**What this task involves**
Answer these questions about the forum thread on the danger of deep networks.
1. Who wrote the opening post?
2. What additional external resource does that post assume the system will not have access to?
3. In the reply, what does the Deep Learning community's application scope essentially boil down to?

**Excerpt provided**

The danger of deep networksUp to Benchmarks
The danger of deep networksPosted by Giacomo Indiveri at February 27. 2015
I start from the assumption that:
- our goal is to design a neuromorphic computing system that processes sensory signals (e.g. audio) for basic decision making (e.g., as the outcome of a recognition or classification task)
- we will attempt to minimize latency and power consumption
- we will not have access to additional external resources (e.g. "the cloud")
Re: The danger of deep networksPosted by Herbert Jaeger at February 27. 2015
I totally agree with Giacomo (although this spoils his intention to spur a hot discussion!). The current standard benchmarks in machine learning are run under quite different premises than what our project is aiming at, and we can't hope to excel in them at their face value. But I don't think we actually compete in the current Deep Learning community. Their application scope, while impressing, is actually quite limited: essentially it boils down to what machine learning people would call supervised regression tasks. But beyond those tasks there are entire classes of tasks and aspects of tasks that are important but currently a bit out of fashion in machine learning:
- online signal processing
- multiple-timescale memory functionalities
- "lifelong learning" capabilities, that is, extending a learnt model during exploitation when good new training data come along
- reactive systems that are tied in a sense-act loop (all kinds of robot applications, and human-computer-interfacing)

**Data for review**
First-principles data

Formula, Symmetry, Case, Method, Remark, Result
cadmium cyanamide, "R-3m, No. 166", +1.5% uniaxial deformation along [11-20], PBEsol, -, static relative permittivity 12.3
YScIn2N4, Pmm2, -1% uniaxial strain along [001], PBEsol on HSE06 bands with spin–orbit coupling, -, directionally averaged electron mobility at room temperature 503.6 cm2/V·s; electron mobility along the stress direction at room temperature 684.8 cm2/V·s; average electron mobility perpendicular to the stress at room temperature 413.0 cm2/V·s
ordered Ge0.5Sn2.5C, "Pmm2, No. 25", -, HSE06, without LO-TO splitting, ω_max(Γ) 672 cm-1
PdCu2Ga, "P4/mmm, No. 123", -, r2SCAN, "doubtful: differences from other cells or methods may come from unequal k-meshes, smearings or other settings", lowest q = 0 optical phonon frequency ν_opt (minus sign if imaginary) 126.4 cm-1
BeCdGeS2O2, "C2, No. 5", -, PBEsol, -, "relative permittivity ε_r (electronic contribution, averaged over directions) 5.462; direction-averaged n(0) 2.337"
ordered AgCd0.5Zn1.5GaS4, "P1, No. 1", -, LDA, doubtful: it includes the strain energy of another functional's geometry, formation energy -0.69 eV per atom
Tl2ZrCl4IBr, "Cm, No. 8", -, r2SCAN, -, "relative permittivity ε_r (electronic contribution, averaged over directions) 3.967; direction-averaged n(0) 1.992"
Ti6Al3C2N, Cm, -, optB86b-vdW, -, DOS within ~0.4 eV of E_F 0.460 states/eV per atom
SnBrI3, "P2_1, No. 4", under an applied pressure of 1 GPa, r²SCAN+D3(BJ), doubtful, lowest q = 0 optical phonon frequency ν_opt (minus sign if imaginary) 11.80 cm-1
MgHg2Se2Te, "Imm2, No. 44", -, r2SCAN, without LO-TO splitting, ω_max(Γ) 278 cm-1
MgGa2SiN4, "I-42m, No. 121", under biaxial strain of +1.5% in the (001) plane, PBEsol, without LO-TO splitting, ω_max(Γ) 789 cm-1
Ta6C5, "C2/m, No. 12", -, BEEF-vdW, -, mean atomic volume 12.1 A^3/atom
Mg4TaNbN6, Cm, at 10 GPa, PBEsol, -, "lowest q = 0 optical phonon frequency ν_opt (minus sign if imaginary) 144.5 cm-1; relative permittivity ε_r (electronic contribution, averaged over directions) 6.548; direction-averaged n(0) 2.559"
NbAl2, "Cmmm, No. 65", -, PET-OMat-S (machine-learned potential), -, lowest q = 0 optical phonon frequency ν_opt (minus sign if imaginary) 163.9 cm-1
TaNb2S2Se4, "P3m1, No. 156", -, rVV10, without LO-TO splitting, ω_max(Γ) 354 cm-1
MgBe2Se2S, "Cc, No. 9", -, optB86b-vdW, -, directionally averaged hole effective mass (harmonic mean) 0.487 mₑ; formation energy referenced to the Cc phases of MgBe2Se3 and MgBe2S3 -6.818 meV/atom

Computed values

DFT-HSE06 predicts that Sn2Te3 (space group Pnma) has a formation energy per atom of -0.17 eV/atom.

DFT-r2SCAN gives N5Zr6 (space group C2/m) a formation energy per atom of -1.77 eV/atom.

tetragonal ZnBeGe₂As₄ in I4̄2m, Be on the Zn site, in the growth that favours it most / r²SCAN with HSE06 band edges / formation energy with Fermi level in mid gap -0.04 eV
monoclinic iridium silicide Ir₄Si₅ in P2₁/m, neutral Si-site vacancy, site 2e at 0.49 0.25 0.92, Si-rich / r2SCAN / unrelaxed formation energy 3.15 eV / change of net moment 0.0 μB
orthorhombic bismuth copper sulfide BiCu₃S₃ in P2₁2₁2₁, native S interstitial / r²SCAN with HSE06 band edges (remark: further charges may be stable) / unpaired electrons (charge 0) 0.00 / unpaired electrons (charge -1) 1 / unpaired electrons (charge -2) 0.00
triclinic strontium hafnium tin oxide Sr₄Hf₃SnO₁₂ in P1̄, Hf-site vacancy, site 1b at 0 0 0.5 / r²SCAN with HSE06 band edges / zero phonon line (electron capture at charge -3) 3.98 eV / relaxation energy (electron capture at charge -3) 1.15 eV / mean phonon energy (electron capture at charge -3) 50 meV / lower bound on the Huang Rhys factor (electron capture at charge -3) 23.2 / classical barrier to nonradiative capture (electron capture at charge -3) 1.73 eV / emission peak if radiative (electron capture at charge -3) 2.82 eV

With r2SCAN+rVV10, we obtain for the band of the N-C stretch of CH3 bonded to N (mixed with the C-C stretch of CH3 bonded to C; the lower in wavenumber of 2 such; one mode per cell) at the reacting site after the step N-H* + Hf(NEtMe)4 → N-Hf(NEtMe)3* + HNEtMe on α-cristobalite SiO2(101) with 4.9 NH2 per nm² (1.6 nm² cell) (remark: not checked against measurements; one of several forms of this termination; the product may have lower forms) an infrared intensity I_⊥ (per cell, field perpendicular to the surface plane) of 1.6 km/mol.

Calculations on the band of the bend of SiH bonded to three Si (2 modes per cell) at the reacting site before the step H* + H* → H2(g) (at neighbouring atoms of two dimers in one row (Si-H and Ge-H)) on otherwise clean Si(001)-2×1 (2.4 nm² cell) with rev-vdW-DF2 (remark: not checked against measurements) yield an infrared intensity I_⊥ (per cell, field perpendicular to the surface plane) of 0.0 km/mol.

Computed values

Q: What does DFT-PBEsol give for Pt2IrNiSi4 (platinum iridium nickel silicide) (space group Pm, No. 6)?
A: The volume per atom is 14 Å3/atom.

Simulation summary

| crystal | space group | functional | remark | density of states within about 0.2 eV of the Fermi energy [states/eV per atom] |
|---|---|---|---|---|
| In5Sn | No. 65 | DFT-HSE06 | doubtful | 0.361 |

...

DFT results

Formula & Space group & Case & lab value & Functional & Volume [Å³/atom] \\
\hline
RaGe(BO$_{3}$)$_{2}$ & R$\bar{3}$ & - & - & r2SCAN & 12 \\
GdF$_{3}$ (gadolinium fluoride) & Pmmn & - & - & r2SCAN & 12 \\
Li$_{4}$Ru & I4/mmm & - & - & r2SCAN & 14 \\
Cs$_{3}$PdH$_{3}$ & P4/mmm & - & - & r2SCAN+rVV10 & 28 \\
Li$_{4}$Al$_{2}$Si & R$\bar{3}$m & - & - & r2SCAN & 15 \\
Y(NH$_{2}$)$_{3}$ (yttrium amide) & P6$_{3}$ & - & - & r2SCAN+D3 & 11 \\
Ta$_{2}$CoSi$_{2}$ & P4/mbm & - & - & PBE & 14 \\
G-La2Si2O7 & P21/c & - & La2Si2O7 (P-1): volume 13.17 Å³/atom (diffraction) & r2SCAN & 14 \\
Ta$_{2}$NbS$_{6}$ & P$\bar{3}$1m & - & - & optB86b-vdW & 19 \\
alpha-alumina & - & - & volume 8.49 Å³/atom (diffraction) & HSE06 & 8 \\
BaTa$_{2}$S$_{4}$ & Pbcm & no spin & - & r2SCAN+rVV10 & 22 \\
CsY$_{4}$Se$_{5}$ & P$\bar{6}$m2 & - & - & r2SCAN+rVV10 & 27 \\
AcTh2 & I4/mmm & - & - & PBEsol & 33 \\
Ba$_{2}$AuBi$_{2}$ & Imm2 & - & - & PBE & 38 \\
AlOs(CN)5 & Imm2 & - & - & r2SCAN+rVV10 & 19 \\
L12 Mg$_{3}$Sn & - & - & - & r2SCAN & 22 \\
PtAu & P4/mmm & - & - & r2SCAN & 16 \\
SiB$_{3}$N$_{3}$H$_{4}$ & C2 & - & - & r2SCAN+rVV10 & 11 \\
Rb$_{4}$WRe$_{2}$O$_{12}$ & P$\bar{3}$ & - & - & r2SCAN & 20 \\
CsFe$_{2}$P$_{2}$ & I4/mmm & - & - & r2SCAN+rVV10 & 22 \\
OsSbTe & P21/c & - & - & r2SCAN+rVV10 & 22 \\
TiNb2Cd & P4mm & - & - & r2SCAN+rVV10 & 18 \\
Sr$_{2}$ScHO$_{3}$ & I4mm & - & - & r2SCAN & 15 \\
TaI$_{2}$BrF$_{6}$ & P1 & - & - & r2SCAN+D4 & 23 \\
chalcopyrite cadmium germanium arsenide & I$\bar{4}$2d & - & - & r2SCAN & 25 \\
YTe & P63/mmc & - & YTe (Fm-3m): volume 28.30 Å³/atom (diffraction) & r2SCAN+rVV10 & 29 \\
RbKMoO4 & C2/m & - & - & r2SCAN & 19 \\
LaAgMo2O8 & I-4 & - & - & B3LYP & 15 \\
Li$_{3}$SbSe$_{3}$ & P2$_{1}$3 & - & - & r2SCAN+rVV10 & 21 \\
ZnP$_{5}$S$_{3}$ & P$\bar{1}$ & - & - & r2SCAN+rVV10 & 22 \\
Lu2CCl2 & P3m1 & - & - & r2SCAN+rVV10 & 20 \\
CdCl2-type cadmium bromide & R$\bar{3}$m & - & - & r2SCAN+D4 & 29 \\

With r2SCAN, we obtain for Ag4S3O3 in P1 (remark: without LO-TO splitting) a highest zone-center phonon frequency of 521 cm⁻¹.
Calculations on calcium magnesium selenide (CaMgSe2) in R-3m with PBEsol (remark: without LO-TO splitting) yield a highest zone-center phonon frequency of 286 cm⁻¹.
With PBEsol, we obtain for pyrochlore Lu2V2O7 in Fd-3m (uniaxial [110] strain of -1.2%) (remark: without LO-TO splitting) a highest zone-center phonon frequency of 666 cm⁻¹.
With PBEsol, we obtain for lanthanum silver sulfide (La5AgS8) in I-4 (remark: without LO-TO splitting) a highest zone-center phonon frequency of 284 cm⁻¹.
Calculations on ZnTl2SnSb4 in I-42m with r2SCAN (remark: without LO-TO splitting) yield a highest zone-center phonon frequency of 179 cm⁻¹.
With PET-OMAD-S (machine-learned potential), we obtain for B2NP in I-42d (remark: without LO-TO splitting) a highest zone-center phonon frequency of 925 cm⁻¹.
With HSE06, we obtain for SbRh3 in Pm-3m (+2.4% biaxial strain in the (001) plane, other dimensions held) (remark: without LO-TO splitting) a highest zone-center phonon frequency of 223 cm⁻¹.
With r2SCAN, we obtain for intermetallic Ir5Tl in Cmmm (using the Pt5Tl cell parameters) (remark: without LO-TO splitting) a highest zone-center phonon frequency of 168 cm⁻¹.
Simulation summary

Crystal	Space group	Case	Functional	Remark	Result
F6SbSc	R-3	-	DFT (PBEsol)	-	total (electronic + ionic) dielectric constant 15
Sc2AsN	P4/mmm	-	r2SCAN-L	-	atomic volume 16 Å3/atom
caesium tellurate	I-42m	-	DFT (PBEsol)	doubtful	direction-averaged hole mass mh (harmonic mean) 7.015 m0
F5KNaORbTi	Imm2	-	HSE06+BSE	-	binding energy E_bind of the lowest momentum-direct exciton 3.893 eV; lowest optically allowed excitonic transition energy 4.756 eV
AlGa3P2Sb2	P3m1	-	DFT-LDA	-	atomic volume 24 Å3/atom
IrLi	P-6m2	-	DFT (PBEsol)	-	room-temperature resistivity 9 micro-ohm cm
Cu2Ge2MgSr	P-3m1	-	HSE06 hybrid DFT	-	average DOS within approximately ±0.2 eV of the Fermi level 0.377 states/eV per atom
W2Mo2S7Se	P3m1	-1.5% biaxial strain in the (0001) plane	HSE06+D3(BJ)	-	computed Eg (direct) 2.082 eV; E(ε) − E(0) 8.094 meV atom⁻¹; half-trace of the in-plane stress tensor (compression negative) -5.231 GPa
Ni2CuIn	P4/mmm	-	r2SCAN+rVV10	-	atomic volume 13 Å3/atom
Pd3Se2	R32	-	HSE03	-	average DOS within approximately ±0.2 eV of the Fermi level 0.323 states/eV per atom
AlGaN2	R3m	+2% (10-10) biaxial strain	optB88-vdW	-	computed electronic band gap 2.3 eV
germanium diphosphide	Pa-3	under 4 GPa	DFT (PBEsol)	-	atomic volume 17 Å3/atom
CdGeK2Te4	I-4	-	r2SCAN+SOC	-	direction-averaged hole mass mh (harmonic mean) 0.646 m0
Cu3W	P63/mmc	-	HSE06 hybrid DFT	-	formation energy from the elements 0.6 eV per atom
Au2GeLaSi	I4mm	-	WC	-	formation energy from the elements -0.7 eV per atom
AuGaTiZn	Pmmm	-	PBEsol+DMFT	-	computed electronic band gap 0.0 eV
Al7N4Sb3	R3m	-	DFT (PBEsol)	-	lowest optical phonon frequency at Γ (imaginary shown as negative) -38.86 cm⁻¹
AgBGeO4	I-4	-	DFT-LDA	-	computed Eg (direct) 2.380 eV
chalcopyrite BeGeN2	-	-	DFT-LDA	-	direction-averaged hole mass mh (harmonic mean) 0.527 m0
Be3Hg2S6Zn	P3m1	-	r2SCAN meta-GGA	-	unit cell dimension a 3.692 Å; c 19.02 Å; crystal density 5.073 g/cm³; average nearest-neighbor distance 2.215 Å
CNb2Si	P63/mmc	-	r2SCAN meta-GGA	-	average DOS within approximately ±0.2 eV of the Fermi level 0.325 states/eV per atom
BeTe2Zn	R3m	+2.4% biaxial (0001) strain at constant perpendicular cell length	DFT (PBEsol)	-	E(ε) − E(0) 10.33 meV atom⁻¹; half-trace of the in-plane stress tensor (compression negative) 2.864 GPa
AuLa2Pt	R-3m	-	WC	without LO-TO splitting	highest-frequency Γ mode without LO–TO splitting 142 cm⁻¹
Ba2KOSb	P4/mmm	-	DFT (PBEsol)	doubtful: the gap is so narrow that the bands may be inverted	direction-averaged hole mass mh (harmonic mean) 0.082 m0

---

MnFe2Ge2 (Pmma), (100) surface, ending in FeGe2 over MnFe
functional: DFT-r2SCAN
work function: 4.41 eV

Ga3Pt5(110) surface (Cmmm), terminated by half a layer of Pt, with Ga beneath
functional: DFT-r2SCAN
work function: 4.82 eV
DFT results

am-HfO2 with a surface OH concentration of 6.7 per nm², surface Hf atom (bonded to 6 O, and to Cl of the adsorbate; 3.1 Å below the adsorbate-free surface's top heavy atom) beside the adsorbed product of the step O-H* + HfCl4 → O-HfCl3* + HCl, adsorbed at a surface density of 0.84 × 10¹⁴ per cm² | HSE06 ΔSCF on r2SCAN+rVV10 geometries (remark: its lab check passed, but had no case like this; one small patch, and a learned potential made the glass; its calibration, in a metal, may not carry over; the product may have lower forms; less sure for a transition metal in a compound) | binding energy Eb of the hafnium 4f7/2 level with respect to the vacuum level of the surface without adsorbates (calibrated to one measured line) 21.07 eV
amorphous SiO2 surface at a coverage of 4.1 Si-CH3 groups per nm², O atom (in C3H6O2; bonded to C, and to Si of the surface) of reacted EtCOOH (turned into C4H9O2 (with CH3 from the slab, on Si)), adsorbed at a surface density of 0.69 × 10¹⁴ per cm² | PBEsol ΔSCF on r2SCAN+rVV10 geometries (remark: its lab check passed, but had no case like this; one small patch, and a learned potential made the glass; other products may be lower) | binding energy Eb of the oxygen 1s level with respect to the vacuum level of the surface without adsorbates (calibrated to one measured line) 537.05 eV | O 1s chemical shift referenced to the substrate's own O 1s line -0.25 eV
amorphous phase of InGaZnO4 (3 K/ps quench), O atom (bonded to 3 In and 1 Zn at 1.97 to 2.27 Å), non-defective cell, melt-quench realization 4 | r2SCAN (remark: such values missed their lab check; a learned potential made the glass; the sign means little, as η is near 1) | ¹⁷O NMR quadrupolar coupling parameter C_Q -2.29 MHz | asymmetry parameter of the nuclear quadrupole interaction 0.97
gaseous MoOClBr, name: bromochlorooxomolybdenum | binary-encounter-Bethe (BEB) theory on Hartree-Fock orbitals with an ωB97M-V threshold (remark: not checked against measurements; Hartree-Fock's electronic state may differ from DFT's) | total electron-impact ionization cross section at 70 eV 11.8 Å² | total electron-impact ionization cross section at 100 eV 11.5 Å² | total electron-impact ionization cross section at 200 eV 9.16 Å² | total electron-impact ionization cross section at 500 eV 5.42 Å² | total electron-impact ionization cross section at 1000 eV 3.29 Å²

**Result**
1. Giacomo Indiveri
2. "The cloud"
3. What machine learning people would call supervised regression tasks